(264d) Catalytic Behavior of Brønsted Acid Sites In MWW and MFI Zeolites

Zeolites possessing micro- and meso-porosity couple the catalytic features of micropores and the improved access and transport consequence of mesopores in a single material. The catalytic behavior of Brønsted acid sites in three acidic meso-/micro-porous zeolite materials (pillared MWW, pillared MFI, and 3DOm MFI) was studied using ethanol dehydration and monomolecular conversion of propane and isobutane as probe reactions. The pillared MWW (or MCM-36) consists of a zeolitic layer structure, with independent microporosity and mesoporosity within the layers and between the layers, respectively. Pillared MFI zeolite also contains a zeolitic layer structure, but with interconnected micropore and mesopore systems. 3DOm MFI contains nanometer-sized spherical elements forming an opaline structure, with highly interconnected meso- and micro-pores. The rate and apparent activation energy of the catalytic probe reactions in zeolites possessing dual micro- and meso-porosity was comparable to conventional microporous MCM-22 (MWW) and MFI materials.
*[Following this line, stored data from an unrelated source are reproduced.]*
{"compound": "Ti3GaO", "space_group": "Cmcm", "method": "PBEsol", "remark": "without LO-TO splitting", "maximum zone-center phonon frequency (no LO-TO splitting) [cm⁻¹]": 527}
{"compound": "Cr2ZrS4", "space_group": "C2/m", "system": "(001) facet, film 16.2 angstroms in thickness", "method": "PBEsol", "WF [eV]": 4.46}
{"compound": "Ba2LuInO5", "space_group": "Cm", "method": "SevenNet-l3i5+D3(BJ) (machine-learned potential)", "bulk elastic modulus [GPa]": 75}
{"compound": "BaZnGa", "space_group": "Pnma", "system": "neutral V_Zn, 24-atom supercell", "method": "r2SCAN+D4", "D(E) averaged from about 0.4 eV below to about 0.4 eV above EF [states/eV per atom]": 0.597}
{"compound": "TaW3S2Se6", "space_group": "P-6m2", "method": "r2SCAN+D3(BJ)", "D(E) averaged from about 0.4 eV below to about 0.4 eV above EF [states/eV per atom]": 0.167}
{"compound": "WAlC2", "space_group": "P3m1", "system": "Si_C (next to 1 Al and 3 W), 1 in every 18 substituted", "method": "rMS-RPBEl", "D(E) averaged from about 0.4 eV below to about 0.4 eV above EF [states/eV per atom]": 0.314}
{"compound": "SrRh2SiGe", "space_group": "P4/nmm", "method": "r2SCAN", "lattice constant a [Å]": 4.246, "length of lattice vector c [Å]": 10.02, "density [g/cm^3]": 7.243, "⟨dNN⟩ [Å]": 2.614, "smallest interatomic separation [Å]": 2.432}
{"compound": "TaPt2", "space_group": "I4/mmm", "method": "PBEsol", "mean atomic volume [Å³ per atom]": 15.9, "observed": "TaPt2 (Cmcm): volume = 15.90 Å³/atom (diffraction)"}
{"compound": "Ba5Bi3O", "space_group": "Fmmm", "system": "neutral Bi vacancy (site 3 of 3), 36-atom cell", "method": "HSE06", "calculated widest gap in the density of states around EF [eV]": 0.516}
{"compound": "Hf3Zr4N7", "space_group": "R3", "system": "Se substituting for N (site 2 of 3), 1 in 14", "method": "r2SCAN", "lattice constant a [Å]": 8.666, "length of lattice vector c [Å]": 8.032, "average distance from the dopant site to its 6 nearest neighbors [Å]": 2.549, "volume change per atom [%]": 4.825}
{"compound": "CoPt2Cu", "space_group": "P4/mmm", "system": "(110) facet, film 3.8 angstroms in thickness", "method": "LDA", "remark": "doubtful: it includes the strain energy of another functional's geometry", "surface energy [J m⁻²]": 2.90}
{"compound": "ordered Cs0.5K0.5O4Br", "space_group": "R-3m", "method": "HSE06", "density [g/cm^3]": 3.244, "⟨dNN⟩ [Å]": 1.871, "lattice constant a [Å]": 6.082, "length of lattice vector c [Å]": 22.05, "average distance between Br and its 4 nearest neighbours [Å]": 1.616}
{"compound": "Mn2Zn5", "space_group": "C2/c", "system": "(110) facet, film 8.6 angstroms in thickness", "method": "HISS", "remark": "not the ground state", "net magnetization [μB per atom]": 1.25}
{"compound": "Cs2BaCd2O4", "space_group": "C2/m", "system": "(010) facet, film 5.9 angstroms in thickness", "method": "SCAN+rVV10", "calculated E_gap [eV]": 2.07}
{"compound": "zinc-blende CdS", "space_group": "F-43m", "system": "Pt substituting for Cd, 1 in 16", "method": "WC", "total spin moment per cell [μ_B]": 2, "highest spin magnetic moment among all atomic sites [μ_B]": 0.871}
{"compound": "Sr2SnBiO6", "space_group": "Fm-3m", "method": "TPSS", "mean atomic volume [Å³ per atom]": 15.2}
{"compound": "ordered In0.5Al0.5P0.5As0.5", "space_group": "P2221", "method": "PBEsol", "mean atomic volume [Å³ per atom]": 24.0}
{"compound": "CaCo2Si2N", "space_group": "I4/mmm", "system": "(100) facet, film 3.7 angstroms in thickness", "method": "r2SCAN", "⟨dNN⟩ [Å]": 2.002, "slab thickness d between the centres of the outermost atoms [Å]": 2.465, "smallest interatomic separation [Å]": 1.704}
{"compound": "Mg8Au3Sn2", "space_group": "Cmmm", "system": "(110) facet, film 7.6 angstroms in thickness", "method": "r2SCAN", "⟨dNN⟩ [Å]": 2.730, "slab thickness d between the centres of the outermost atoms [Å]": 5.369, "smallest interatomic separation [Å]": 2.651}
{"compound": "ScCoIn5", "space_group": "P4/mmm", "method": "r2SCAN", "lattice constant a [Å]": 4.484, "length of lattice vector c [Å]": 7.291}
{"compound": "Cs2PdS2", "space_group": "Immm", "system": "(010) facet, film 18.4 angstroms in thickness", "method": "HSE06", "calculated lowest direct band-gap energy E_dir [eV]": 1.798}
{"compound": "Sr2RuH6", "space_group": "Fm-3m", "system": "(110) facet, film 10.6 angstroms in thickness", "method": "rVV10", "electron affinity [eV]": 2.32}
{"compound": "Cs2TeO2F4", "space_group": "C2/m", "system": "(010) surface, 12.5 Å film", "method": "r2SCAN", "surface energy [J m⁻²]": 0.26}
{"compound": "LaCuSO", "space_group": "R3m", "method": "PBEsol", "median photon energy hν for optical transitions [eV]": 5.231, "mixing energy relative to LaCuO2 and LaCuS2 in the R-3m structure [meV/atom]": 31.90}
{"compound": "Y2Ni2Ga", "space_group": "Immm", "system": "Fe_Ni, 1 in every 12 substituted", "method": "r2SCAN", "remark": "doubtful", "total spin moment per cell [μ_B]": 2.704}
{"compound": "IrRhZnSi", "space_group": "F-43m", "system": "(110) facet, film 10.4 angstroms in thickness", "method": "r2SCAN", "WF [eV]": 5.07}
{"compound": "Sn5Ge3O8", "space_group": "Pmm2", "system": "Pb substituting for Sn (site 4 of 5), 1 in 10", "method": "PET-OMat-S (machine-learned potential)", "remark": "doubtful: it includes the strain energy of another functional's geometry", "energy of substitution [eV]": 0.33}
{"compound": "Cu8P", "space_group": "I4/mmm", "method": "TM", "remark": "doubtful: it includes the strain energy of another functional's geometry", "heat of formation [eV atom⁻¹]": -0.02}
{"compound": "ordered GeS0.375Se0.5Te0.125", "space_group": "Cm", "system": "Sb_Se (site 2 of 4), 1 in every 12 substituted", "method": "PBEsol", "lattice constant a [Å]": 6.735, "unit-cell parameter b [Å]": 3.890, "length of lattice vector c [Å]": 26.24, "average distance from the dopant site to its 6 nearest neighbors [Å]": 2.811, "volume change per atom [%]": 0.116}
{"compound": "Te4O9", "space_group": "R-3", "system": "As_Te (6-fold site), 1 in every 8 substituted", "method": "rev-vdW-DF2", "remark": "doubtful", "energy of substitution [eV]": 1.05}
{"compound": "HfTe3", "space_group": "P21/m", "system": "Zr_Hf, 1 in every 8 substituted", "method": "HSE06+D3(BJ)", "D(E) averaged from about 0.4 eV below to about 0.4 eV above EF [states/eV per atom]": 0.242}
{"compound": "Rh6Zn5B", "space_group": "Immm", "method": "PBEsol", "remark": "without LO-TO splitting", "maximum zone-center phonon frequency (no LO-TO splitting) [cm⁻¹]": 318}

This similarity in kinetic behavior between materials possessing dual meso-/micro-porosity and their microporous analogues when assessed under conditions of strict kinetic control, implies that the catalytic behavior of Brønsted acid sites in materials with dual meso-/micro-porosity is preferentially dominated by the microporous environment possibly because it provides a better fit for adsorption of small alkane or alcohol reactant molecules.